About the job
About Us:
TransPerfect is a leading provider of translation software with a dynamic and innovative start-up culture. We are on the lookout for a passionate and inventive Backend Developer to join our groundbreaking Artificial Intelligence (AI) team. As a member of this division, you will play a pivotal role in shaping the future of AI within a globally recognized organization. Our AI team, which has evolved over the past decade since the inception of our first machine translation models, is a key driver of innovation in machine translation, generative AI, natural language processing, and automation.
We seek an experienced backend developer who is enthusiastic about exploring the limits of technology and making a meaningful impact in the AI domain. You will collaborate with a diverse, global team of professionals from the USA, Spain, Portugal, and India. If you have a strong passion for building robust and scalable solutions that deliver AI capabilities to users, this is the perfect opportunity for you.
About the Role:
As a Backend Developer, you will address the challenges of document processing, specifically converting complex, unstructured PDFs into well-formatted, editable .docx files. Your objective will go beyond simple text extraction; you will aim to faithfully recreate the visual and structural intent of the original documents, including nested tables, multi-column layouts, font hierarchies, and styling.

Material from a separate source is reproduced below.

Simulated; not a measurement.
{"formula": "Zr2NbTe4", "space_group": "C2/m", "property": "Bader charges", "method": {"name": "r²SCAN+rVV10, with Bader's analysis of the density", "program": "our DFT code", "known_error": "In our tests on over 100 crystals, our DFT code's and VASP's mean charges of an element differed by 0.01 e in the median, and by about 0.3 e at most, in perchlorates, where our DFT code's match a calculation with all the electrons."}, "notes": ["A Bader charge is not an oxidation state: in a salt it's usually smaller, and in an alloy it also counts how the atoms share the space.", "Our own script averages the atoms' charges, and gives any maximum of the density on a bond between two like atoms of a non-metal or metalloid to those atoms.", "Electrons between the atoms, as in an electride, count as an atom's unless the density has a maximum there.", "The values leave out spin–orbit coupling.", "The remaining notes are on the crystal's structure and ground state.", "r²SCAN+rVV10 can give a metal moments that are too large, or that the real one lacks, and can choose the wrong order."], "caution": "The crystal's structure or ground state is in some doubt; see the notes after the results.", "values": {"mean_charges_e": {"Zr": 1.53, "Nb": 1.04, "Te": -1.03}, "mean_basin_volumes_Å3": {"Zr": 15.9, "Nb": 17.3, "Te": 34.3}}, "structure": {"cell": {"a": 15.111, "b": 3.878, "c": 7.141, "beta": 117.14}, "sites": [["Zr", "4i", 0.2511, 0, 0.2907], ["Nb", "2a", 0, 0, 0], ["Te", "4i", 0.1055, 0, 0.4437], ["Te", "4i", 0.3697, 0, 0.0423]], "relaxed_in": "r²SCAN+rVV10", "starting_structure": "a calculated one from the Alexandria database"}, "ground_state": {"method": "r²SCAN+rVV10", "program": "our DFT code", "energy_above_hull_meV_per_atom": 58, "magnetic_order": "antiferromagnetic"}, "notes_on_the_results": {"notes": ["The remaining notes are on the crystal's structure and ground state.", "In its magnetic order, a distortion shifts atoms by up to 0.01 Å, which is averaged out in the structure that is given."]}, "run_times": {"this_property": ["Our DFT code, r²SCAN+rVV10 single point with Bader charges (14 atoms, 320 k-points, spin-polarised): 4.2 min on 16 vCPUs (Intel Xeon)."]}}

In this hybrid role, you will lead the research and implementation of our document conversion pipeline. This position requires both strategic decision-making—keeping abreast of existing tools—and hands-on development, blending engineering and AI expertise.
You will be responsible for:
- Comparative Analysis: Conducting comprehensive evaluations of commercial (e.g., ABBYY, Adobe, AWS Textract) versus open-source/AI-native (e.g., Mistral OCR, Docling, Nougat, LlamaParse) solutions.
- Benchmarking: Establishing metrics for "format fidelity" to objectively assess how effectively a tool reproduces headers, footers, tables, and styles.
- Pipeline Development: Developing a Python-based workflow that integrates OCR engines with document generation libraries (such as python-docx or Pandoc).